Print out every record below, exactly as written.
START EXTRACTED DATA
When Si3N4 (P31c) is measured, the optical gap is 5.6 eV (powder, diffuse reflectance edge). PBE+D3(BJ) predicts that α-Si3N4 in P31c has a calculated E<sub>g</sub> of 4.71 eV.
In experiments on MgZn2O3 (alloy, P63mc), the band gap is 3.99 eV (film, optical transmission). HSE06@PBE predicts that MgZn2O3 in P3m1 (+1.5% biaxial strain in the (0001) plane) has a calculated E<sub>g</sub> of 3.00 eV.
GGA-PBEsol gives Si5C3 in P-43m (at 2 GPa) a calculated E<sub>g</sub> of 0.00 eV.
HSE predicts that LuO<sub>6</sub>Y<sub>3</sub> in R3 (under biaxial strain of +3.6% in the (0001) plane) has a calculated E<sub>g</sub> of 5.31 eV.
Experimentally, ZnS (P63mc) has a band gap of 3.85 eV (4H). B3PW91 gives 4H-zinc monosulfide (initialized in the P63mc phase) a calculated E<sub>g</sub> of 3.40 eV.
LDA gives MoSeTe<sub>3</sub>W in P3m1 a calculated E<sub>g</sub> of 0.61 eV.
HSE06@PBE gives cadmium dolomite (C<sub>2</sub>CdMgO<sub>6</sub>) (+5.4% [1-100]/[0001] shear strain) a calculated E<sub>g</sub> of 5.33 eV.
GGA-PBEsol predicts that CsLiO<sub>6</sub>Ta<sub>2</sub> in Fm-3m has a calculated E<sub>g</sub> of 2.04 eV.
HSE06@PBE gives Ba3MgNb2O9 in P-3m1 (at 7.5 GPa) a calculated E<sub>g</sub> of 4.74 eV.
LAK predicts that Pb<sub>3</sub>Si in R3m (constrained to the Sn<sub>3</sub>Si lattice) has a calculated E<sub>g</sub> of 0.00 eV.
HSE gives Al<sub>2</sub>B<sub>2</sub>N<sub>3</sub>Sb in P-6m2 a calculated E<sub>g</sub> of 0.00 eV.
In experiments on ZnTe (cubic, F-43m), the band gap is 2.2 eV (298 K). HSE06@PBE gives ZnTe (zinc telluride) in P6<sub>3</sub>mc a calculated E<sub>g</sub> of 2.26 eV.
LDA gives Na<sub>4</sub>O<sub>3</sub>Sn in Cc (under biaxial strain of -2.4% in the (100) plane) a calculated E<sub>g</sub> of 1.85 eV.
SCAN gives H<sub>2</sub>Mg<sub>2</sub>O<sub>5</sub>Si in Imm2 (under biaxial strain of +1% in the (001) plane) a calculated E<sub>g</sub> of 4.94 eV.
GGA-PBEsol predicts that CdFeO<sub>4</sub>Sr<sub>2</sub> in I4/mmm (under biaxial strain of -0.8% in the (100) plane) has a calculated E<sub>g</sub> of 0.00 eV.
optB86b-vdW gives a 2D form of Cl<sub>6</sub>FeTi (remark: doubtful: so small a gap may close between the k-points) a calculated E<sub>g</sub> of 0.06 eV.
PBEsol+D3(BJ) gives AlHS<sub>2</sub> in Pnma a calculated E<sub>g</sub> of 2.83 eV.
As measured, AlSb (F-43m) has a band gap of 1.58 eV (zincblende, 300 K). HSE06+SOC gives AlSb (aluminium antimonide) a calculated E<sub>g</sub> of 1.59 eV.
r²SCAN gives CHfNNb in R3m (+1.5% strain applied along the [1-100] axis) a calculated E<sub>g</sub> of 0.00 eV.
HSE03 predicts that Se<sub>5</sub>TaV in Pm (under biaxial strain of +2% in the (001) plane) has a calculated E<sub>g</sub> of 0.64 eV.
r2SCAN+D3(BJ) gives BiGaTe<sub>4</sub> in P2/m a calculated E<sub>g</sub> of 0.00 eV.
r²SCAN predicts that As<sub>2</sub>Cd<sub>2</sub>ScTa in F222 has a calculated E<sub>g</sub> of 0.00 eV.
PBE0 predicts that ZrSiC2 in P63mc has a calculated E<sub>g</sub> of 2.23 eV.
HSE06@PBE predicts that PbCd2F6 in I4/mmm (+1.5% biaxial strain in the (001) plane) has a calculated E<sub>g</sub> of 3.92 eV.
PBE+rVV10L predicts that La<sub>2</sub>LiO<sub>6</sub>Ru in P2<sub>1</sub>/c (-2.25% biaxial strain parallel to (010), zero out-of-plane strain) has a calculated E<sub>g</sub> of 0.25 eV.
HSE06@PBE predicts that GeRb<sub>2</sub>S<sub>3</sub> in C2/m (+4.5% biaxial strain parallel to (001), zero out-of-plane strain) has a calculated E<sub>g</sub> of 3.38 eV.
GGA-PBEsol predicts that Hf<sub>2</sub>KLaO<sub>6</sub> in I-42m has a calculated E<sub>g</sub> of 4.06 eV.
GGA-PBEsol gives Co<sub>5</sub>Y in P6/mmm (+2.25% biaxial strain parallel to (0001), zero out-of-plane strain) a calculated E<sub>g</sub> of 0.00 eV.
rSCAN gives BiGa<sub>2</sub>InO<sub>6</sub> in P-3m1 a calculated E<sub>g</sub> of 1.23 eV.
LDA predicts that CNNbTa in Pm has a calculated E<sub>g</sub> of 0.00 eV.
When In0.5Ga1.5O3 (alloy, monoclinic beta-Ga2O3 type (dominant), C2/m) is measured, the band gap is 4.55 eV (film). HSE06@PBE gives Ga<sub>3</sub>InO<sub>6</sub> in Cm (under biaxial strain of +4.5% in the (010) plane) a calculated E<sub>g</sub> of 2.72 eV.
rev-vdW-DF2 gives Se<sub>2</sub>TaTe<sub>2</sub>W in P3m1 (at a pressure of 2 GPa) a calculated E<sub>g</sub> of 0.00 eV.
END EXTRACTED DATA
COMPLETED EXERCISE =>
When Si3N4 (P31c) is measured, the optical gap is 5.6 eV (powder, diffuse reflectance edge). PBE+D3(BJ) predicts that α-Si3N4 in P31c has a calculated E<sub>g</sub> of 4.71 eV.
In experiments on MgZn2O3 (alloy, P63mc), the band gap is 3.99 eV (film, optical transmission). HSE06@PBE predicts that MgZn2O3 in P3m1 (+1.5% biaxial strain in the (0001) plane) has a calculated E<sub>g</sub> of 3.00 eV.
GGA-PBEsol gives Si5C3 in P-43m (at 2 GPa) a calculated E<sub>g</sub> of 0.00 eV.
HSE predicts that LuO<sub>6</sub>Y<sub>3</sub> in R3 (under biaxial strain of +3.6% in the (0001) plane) has a calculated E<sub>g</sub> of 5.31 eV.
Experimentally, ZnS (P63mc) has a band gap of 3.85 eV (4H). B3PW91 gives 4H-zinc monosulfide (initialized in the P63mc phase) a calculated E<sub>g</sub> of 3.40 eV.
LDA gives MoSeTe<sub>3</sub>W in P3m1 a calculated E<sub>g</sub> of 0.61 eV.
HSE06@PBE gives cadmium dolomite (C<sub>2</sub>CdMgO<sub>6</sub>) (+5.4% [1-100]/[0001] shear strain) a calculated E<sub>g</sub> of 5.33 eV.
GGA-PBEsol predicts that CsLiO<sub>6</sub>Ta<sub>2</sub> in Fm-3m has a calculated E<sub>g</sub> of 2.04 eV.
HSE06@PBE gives Ba3MgNb2O9 in P-3m1 (at 7.5 GPa) a calculated E<sub>g</sub> of 4.74 eV.
LAK predicts that Pb<sub>3</sub>Si in R3m (constrained to the Sn<sub>3</sub>Si lattice) has a calculated E<sub>g</sub> of 0.00 eV.
HSE gives Al<sub>2</sub>B<sub>2</sub>N<sub>3</sub>Sb in P-6m2 a calculated E<sub>g</sub> of 0.00 eV.
In experiments on ZnTe (cubic, F-43m), the band gap is 2.2 eV (298 K). HSE06@PBE gives ZnTe (zinc telluride) in P6<sub>3</sub>mc a calculated E<sub>g</sub> of 2.26 eV.
LDA gives Na<sub>4</sub>O<sub>3</sub>Sn in Cc (under biaxial strain of -2.4% in the (100) plane) a calculated E<sub>g</sub> of 1.85 eV.
SCAN gives H<sub>2</sub>Mg<sub>2</sub>O<sub>5</sub>Si in Imm2 (under biaxial strain of +1% in the (001) plane) a calculated E<sub>g</sub> of 4.94 eV.
GGA-PBEsol predicts that CdFeO<sub>4</sub>Sr<sub>2</sub> in I4/mmm (under biaxial strain of -0.8% in the (100) plane) has a calculated E<sub>g</sub> of 0.00 eV.
optB86b-vdW gives a 2D form of Cl<sub>6</sub>FeTi (remark: doubtful: so small a gap may close between the k-points) a calculated E<sub>g</sub> of 0.06 eV.
PBEsol+D3(BJ) gives AlHS<sub>2</sub> in Pnma a calculated E<sub>g</sub> of 2.83 eV.
As measured, AlSb (F-43m) has a band gap of 1.58 eV (zincblende, 300 K). HSE06+SOC gives AlSb (aluminium antimonide) a calculated E<sub>g</sub> of 1.59 eV.
r²SCAN gives CHfNNb in R3m (+1.5% strain applied along the [1-100] axis) a calculated E<sub>g</sub> of 0.00 eV.
HSE03 predicts that Se<sub>5</sub>TaV in Pm (under biaxial strain of +2% in the (001) plane) has a calculated E<sub>g</sub> of 0.64 eV.
r2SCAN+D3(BJ) gives BiGaTe<sub>4</sub> in P2/m a calculated E<sub>g</sub> of 0.00 eV.
r²SCAN predicts that As<sub>2</sub>Cd<sub>2</sub>ScTa in F222 has a calculated E<sub>g</sub> of 0.00 eV.
PBE0 predicts that ZrSiC2 in P63mc has a calculated E<sub>g</sub> of 2.23 eV.
HSE06@PBE predicts that PbCd2F6 in I4/mmm (+1.5% biaxial strain in the (001) plane) has a calculated E<sub>g</sub> of 3.92 eV.
PBE+rVV10L predicts that La<sub>2</sub>LiO<sub>6</sub>Ru in P2<sub>1</sub>/c (-2.25% biaxial strain parallel to (010), zero out-of-plane strain) has a calculated E<sub>g</sub> of 0.25 eV.
HSE06@PBE predicts that GeRb<sub>2</sub>S<sub>3</sub> in C2/m (+4.5% biaxial strain parallel to (001), zero out-of-plane strain) has a calculated E<sub>g</sub> of 3.38 eV.
GGA-PBEsol predicts that Hf<sub>2</sub>KLaO<sub>6</sub> in I-42m has a calculated E<sub>g</sub> of 4.06 eV.
GGA-PBEsol gives Co<sub>5</sub>Y in P6/mmm (+2.25% biaxial strain parallel to (0001), zero out-of-plane strain) a calculated E<sub>g</sub> of 0.00 eV.
rSCAN gives BiGa<sub>2</sub>InO<sub>6</sub> in P-3m1 a calculated E<sub>g</sub> of 1.23 eV.
LDA predicts that CNNbTa in Pm has a calculated E<sub>g</sub> of 0.00 eV.
When In0.5Ga1.5O3 (alloy, monoclinic beta-Ga2O3 type (dominant), C2/m) is measured, the band gap is 4.55 eV (film). HSE06@PBE gives Ga<sub>3</sub>InO<sub>6</sub> in Cm (under biaxial strain of +4.5% in the (010) plane) a calculated E<sub>g</sub> of 2.72 eV.
rev-vdW-DF2 gives Se<sub>2</sub>TaTe<sub>2</sub>W in P3m1 (at a pressure of 2 GPa) a calculated E<sub>g</sub> of 0.00 eV.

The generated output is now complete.